Second question: how to implement it in Python?
This is what I tried so far:
from sklearn.metrics import f1_score
import numpy as np
y_true = [0, 0, 1, 1, 1, 1, 1, 1]
y_pred = [0, 0, 1, 1, 0, 0, 1, 1]
f1_class0 = f1_score(y_true, y_pred, pos_label=0)
f1_class1 = f1_score(y_true, y_pred, pos_label=1)
f1_weighted = f1_score(y_true, y_pred, average = 'weighted')
class_counts = np.bincount(y_true)
class_weights = class_counts / len(y_true)
inverse_class_weights = 1 - class_weights
inverse_sample_weights = np.array([inverse_class_weights[label] for label in y_true])
f1_inverse = f1_score(y_true, y_pred, average = 'weighted', sample_weight = inverse_sample_weights)
print("F1-Score for class 0:", f1_class0)
print("F1-Score for class 1:", f1_class1)
print("Weighted Average F1-Score:", f1_weighted)
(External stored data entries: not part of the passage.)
At the CHGNet 0.3.0 (machine-learned potential) level, cubic perovskite lead hafnium oxide shows a V/N of 14.3 A^3/atom. As measured, PbHfO3 (Pbam) has a volume of 14.12 Å³/atom (diffraction).

At the PET-OMAD-S (machine-learned potential) level, As2 La1 Rh2 (space group P4/nmm) shows a V/N of 18.3 A^3/atom.

At the vdW-DF-cx level, HfTiSi2C4 (space group P3m1) (-1.5% biaxial strain in the (0001) plane) shows a V/N of 12.1 A^3/atom.

According to r2SCAN, Ge1 Hf1 P4 Sn2 (space group Cm) has a V/N of 26.3 A^3/atom.

At the CHGNet 0.3.0 (machine-learned potential) level, PdAuSn2 (space group P-3m1) (+1% uniaxial strain along [0001]) shows a V/N of 22.1 A^3/atom.

According to MACE-MPA-0 (machine-learned potential), MoRe6Co (space group P-6m2) has a V/N of 14.6 A^3/atom.

At the PET-OMat-S (machine-learned potential) level, cubic barium plumbate (space group Pm3̄m) shows a V/N of 16.5 A^3/atom. In the lab, BaPbO3 (C2/m) shows a volume of 15.47 Å³/atom (diffraction).

At the PBE+D3 level, Ag1 Cl6 K2 Lu1 (space group Fm3̄m) shows a V/N of 28.8 A^3/atom.

According to PBEsol, ordered In₀.₇₅Al₀.₂₅N (space group R3m) has a V/N of 14.2 A^3/atom.

At the MACE-MPA-0 (machine-learned potential) level, Hg1 N1 P1 Si1 (space group P3m1) shows a V/N of 17.8 A^3/atom.

According to PBE, Y2CuO4 (space group I4/mmm) has a V/N of 12.6 A^3/atom.

According to PBE, Nb1 Ti5 (space group Pmm2) (biaxial ε∥ = -2%, (001) plane) has a V/N of 17.0 A^3/atom.

According to PBE, Ba1 Hf1 O6 Sr1 Ti1 (space group F4̄3m) (biaxial ε∥ = +3.6%, (110) plane) has a V/N of 14.2 A^3/atom.

According to LDA, CsCl-type YRh has a V/N of 18.9 A^3/atom. Experimentally, it has a volume of 19.77 Å³/atom (diffraction).

At the PBEsol level, Ba2 O6 Os1 Zr1 (space group Fm3̄m) (at p = 1.5 GPa) shows a V/N of 13.5 A^3/atom.

At the rVV10 level, Nb1 S3 Se2 Ta2 Te3 W1 (space group P3m1) (biaxial ε∥ = -1%, (0001) plane) shows a V/N of 22.9 A^3/atom.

print("Inverse Weighted Average F1-Score:", f1_inverse)
output:
F1-Score for class 0: 0.6666666666666666
F1-Score for class 1: 0.8
Weighted Average F1-Score: 0.7666666666666667
Inverse Weighted Average F1-Score: 0.8285714285714286
The first three metrics are correctly computed, but the custom metric is not:
I would expect a value of (0.6666666666666666 * 0.75) + (0.8 * 0.25) = 0.7
since support proportion is 0.25 for class 0 and 0.75 for class 1 (consequently "inverse support proportion" are respectively 0.75 and 0.25), while I don't understand how the value 0.8285714285714286
comes from.
Can someone please help me to understand what is going on? Did I make some mistakes? And above all, why did no one ever develop this metric?
With the sample_weight
parameter, you are weighting the instances. This is different from weighting the scoresfor class 1 and class 0, which is what you want to do:
class_counts = np.bincount(y_true)
inverse_class_proportions = 1 / class_counts
inverse_class_weights = inverse_class_proportions / sum(inverse_class_proportions)
f1_inverse = f1_class0 * inverse_class_weights[0] + f1_class1 * inverse_class_weights[1]
print("Inverse Weighted Average F1-Score:", f1_inverse)
Output:
Inverse Weighted Average F1-Score: 0.7
It is not that common, because it gives overproportional weight to the minority class in case the classes are extremely imbalanced.